WORK TO COMPLETE =
Each line in the entries that has the word "SIESTA" has to be copied.
(DATA TO USE begins)
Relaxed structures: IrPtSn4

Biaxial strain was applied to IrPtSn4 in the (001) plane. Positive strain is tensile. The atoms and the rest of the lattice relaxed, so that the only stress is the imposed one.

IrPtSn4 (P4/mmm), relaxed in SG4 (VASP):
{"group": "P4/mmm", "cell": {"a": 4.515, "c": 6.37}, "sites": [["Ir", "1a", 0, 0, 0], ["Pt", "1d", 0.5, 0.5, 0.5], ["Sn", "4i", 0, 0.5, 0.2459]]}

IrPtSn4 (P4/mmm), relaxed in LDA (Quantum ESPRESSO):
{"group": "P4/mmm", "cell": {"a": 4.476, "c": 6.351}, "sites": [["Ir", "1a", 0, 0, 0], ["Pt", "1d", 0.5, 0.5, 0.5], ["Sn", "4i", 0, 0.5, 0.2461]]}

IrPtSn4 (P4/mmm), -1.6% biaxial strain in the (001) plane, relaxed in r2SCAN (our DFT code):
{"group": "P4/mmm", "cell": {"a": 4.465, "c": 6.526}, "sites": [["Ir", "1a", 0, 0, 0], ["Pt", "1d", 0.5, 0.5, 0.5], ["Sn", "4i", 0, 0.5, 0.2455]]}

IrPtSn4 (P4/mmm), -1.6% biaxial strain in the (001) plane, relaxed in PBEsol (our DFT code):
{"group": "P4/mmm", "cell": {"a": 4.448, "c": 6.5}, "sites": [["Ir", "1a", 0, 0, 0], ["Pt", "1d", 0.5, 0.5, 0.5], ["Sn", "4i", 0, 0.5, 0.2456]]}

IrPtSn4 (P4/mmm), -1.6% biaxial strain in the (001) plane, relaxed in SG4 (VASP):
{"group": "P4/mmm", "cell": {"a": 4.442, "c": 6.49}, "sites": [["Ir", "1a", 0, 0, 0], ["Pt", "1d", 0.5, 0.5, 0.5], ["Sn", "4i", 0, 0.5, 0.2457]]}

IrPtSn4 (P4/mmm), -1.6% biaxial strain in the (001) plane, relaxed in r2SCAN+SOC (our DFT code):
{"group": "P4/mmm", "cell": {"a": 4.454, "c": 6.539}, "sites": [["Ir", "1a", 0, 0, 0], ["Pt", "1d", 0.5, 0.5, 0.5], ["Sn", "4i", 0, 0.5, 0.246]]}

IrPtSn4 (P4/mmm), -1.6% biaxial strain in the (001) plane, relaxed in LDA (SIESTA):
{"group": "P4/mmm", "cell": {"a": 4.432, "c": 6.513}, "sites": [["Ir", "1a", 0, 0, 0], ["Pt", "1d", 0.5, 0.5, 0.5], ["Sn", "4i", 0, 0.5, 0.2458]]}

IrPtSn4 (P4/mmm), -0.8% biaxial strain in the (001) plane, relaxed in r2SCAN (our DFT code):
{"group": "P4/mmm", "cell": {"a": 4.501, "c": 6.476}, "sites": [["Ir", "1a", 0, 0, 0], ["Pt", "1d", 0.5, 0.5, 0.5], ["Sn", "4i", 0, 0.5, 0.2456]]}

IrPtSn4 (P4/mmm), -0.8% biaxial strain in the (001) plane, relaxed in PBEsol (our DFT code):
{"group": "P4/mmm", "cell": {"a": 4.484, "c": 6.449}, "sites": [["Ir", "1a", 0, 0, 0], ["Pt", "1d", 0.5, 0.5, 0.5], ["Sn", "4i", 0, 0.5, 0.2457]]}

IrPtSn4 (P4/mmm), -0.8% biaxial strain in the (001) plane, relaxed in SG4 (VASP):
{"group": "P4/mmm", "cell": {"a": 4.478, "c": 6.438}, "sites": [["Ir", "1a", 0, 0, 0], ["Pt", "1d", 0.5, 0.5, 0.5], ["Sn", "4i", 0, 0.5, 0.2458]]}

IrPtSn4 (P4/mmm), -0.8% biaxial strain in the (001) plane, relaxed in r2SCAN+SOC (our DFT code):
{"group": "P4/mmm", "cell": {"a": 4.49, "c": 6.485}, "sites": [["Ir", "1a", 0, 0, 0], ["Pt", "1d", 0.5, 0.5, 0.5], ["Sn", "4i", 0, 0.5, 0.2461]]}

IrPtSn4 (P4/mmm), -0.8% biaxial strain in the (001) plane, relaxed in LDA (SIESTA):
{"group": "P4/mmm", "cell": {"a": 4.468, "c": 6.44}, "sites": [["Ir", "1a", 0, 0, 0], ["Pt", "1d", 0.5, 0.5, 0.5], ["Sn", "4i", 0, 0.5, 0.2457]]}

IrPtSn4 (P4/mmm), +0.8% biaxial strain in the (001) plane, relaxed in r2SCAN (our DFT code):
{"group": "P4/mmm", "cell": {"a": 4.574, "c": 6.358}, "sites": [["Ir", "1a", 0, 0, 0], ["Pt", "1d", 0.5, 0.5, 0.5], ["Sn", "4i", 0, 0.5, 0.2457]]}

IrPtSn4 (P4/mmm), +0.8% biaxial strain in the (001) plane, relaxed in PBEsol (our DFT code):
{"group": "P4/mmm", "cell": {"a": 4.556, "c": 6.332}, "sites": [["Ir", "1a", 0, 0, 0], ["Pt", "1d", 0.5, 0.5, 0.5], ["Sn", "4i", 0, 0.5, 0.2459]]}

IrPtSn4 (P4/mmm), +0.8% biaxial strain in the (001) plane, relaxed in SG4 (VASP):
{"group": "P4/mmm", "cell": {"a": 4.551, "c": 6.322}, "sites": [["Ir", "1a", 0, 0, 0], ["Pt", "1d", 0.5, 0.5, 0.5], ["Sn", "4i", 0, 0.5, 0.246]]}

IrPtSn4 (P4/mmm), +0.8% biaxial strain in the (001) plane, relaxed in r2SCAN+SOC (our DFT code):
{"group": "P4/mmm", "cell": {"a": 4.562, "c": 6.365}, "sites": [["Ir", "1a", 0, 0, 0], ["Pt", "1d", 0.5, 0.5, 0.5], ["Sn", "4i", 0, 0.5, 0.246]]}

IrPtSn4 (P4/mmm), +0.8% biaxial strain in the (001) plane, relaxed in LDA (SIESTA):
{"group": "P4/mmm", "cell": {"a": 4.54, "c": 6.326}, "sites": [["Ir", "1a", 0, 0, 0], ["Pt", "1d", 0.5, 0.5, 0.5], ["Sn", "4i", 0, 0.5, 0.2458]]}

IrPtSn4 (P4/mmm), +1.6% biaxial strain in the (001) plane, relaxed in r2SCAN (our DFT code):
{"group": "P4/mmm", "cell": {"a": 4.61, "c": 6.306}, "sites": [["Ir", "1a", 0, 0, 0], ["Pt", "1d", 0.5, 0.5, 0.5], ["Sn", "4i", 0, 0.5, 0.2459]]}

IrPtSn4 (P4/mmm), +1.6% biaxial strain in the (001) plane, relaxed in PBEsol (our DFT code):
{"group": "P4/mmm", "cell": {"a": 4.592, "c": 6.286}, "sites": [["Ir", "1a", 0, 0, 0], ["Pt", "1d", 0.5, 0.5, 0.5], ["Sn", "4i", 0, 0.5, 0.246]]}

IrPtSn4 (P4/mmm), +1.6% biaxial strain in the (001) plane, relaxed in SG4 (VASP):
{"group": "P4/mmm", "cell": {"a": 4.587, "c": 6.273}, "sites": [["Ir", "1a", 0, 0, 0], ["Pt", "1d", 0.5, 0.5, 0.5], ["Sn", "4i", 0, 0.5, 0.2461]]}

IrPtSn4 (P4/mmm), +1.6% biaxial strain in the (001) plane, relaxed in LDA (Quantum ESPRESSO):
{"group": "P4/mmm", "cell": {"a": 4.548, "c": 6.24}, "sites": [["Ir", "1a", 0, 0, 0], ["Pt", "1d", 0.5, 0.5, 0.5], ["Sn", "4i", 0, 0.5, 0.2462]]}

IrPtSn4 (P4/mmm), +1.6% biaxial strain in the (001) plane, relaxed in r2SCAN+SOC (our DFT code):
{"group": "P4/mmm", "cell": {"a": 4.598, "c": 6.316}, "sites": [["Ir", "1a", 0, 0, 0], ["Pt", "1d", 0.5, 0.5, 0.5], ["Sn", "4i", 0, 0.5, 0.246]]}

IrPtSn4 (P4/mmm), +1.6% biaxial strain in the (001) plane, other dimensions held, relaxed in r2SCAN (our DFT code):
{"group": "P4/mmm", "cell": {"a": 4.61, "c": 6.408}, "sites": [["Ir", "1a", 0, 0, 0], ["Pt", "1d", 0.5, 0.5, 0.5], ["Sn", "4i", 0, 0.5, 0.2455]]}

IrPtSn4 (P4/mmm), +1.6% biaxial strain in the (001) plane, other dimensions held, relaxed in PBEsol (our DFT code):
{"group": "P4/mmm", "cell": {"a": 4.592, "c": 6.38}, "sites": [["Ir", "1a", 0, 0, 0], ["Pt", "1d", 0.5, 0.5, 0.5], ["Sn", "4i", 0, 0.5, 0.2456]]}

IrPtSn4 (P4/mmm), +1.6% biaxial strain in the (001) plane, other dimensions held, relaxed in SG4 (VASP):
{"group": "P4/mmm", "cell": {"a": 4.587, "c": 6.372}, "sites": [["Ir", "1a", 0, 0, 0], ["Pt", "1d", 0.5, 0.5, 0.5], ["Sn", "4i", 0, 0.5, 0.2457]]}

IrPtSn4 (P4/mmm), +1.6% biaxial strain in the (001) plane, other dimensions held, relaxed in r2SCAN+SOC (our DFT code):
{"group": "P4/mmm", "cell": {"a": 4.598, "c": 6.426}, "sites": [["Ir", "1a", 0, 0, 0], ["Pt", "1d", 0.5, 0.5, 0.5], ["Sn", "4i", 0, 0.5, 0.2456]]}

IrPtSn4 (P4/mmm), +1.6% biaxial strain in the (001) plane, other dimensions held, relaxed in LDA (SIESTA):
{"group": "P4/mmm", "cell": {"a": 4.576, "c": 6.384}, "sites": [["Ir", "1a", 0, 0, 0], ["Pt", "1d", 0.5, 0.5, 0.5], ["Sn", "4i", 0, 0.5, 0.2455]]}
(DATA TO USE ends)
SOLUTION TO THE EXERCISE =
IrPtSn4 (P4/mmm), -1.6% biaxial strain in the (001) plane, relaxed in LDA (SIESTA):
IrPtSn4 (P4/mmm), -0.8% biaxial strain in the (001) plane, relaxed in LDA (SIESTA):
IrPtSn4 (P4/mmm), +0.8% biaxial strain in the (001) plane, relaxed in LDA (SIESTA):
IrPtSn4 (P4/mmm), +1.6% biaxial strain in the (001) plane, other dimensions held, relaxed in LDA (SIESTA):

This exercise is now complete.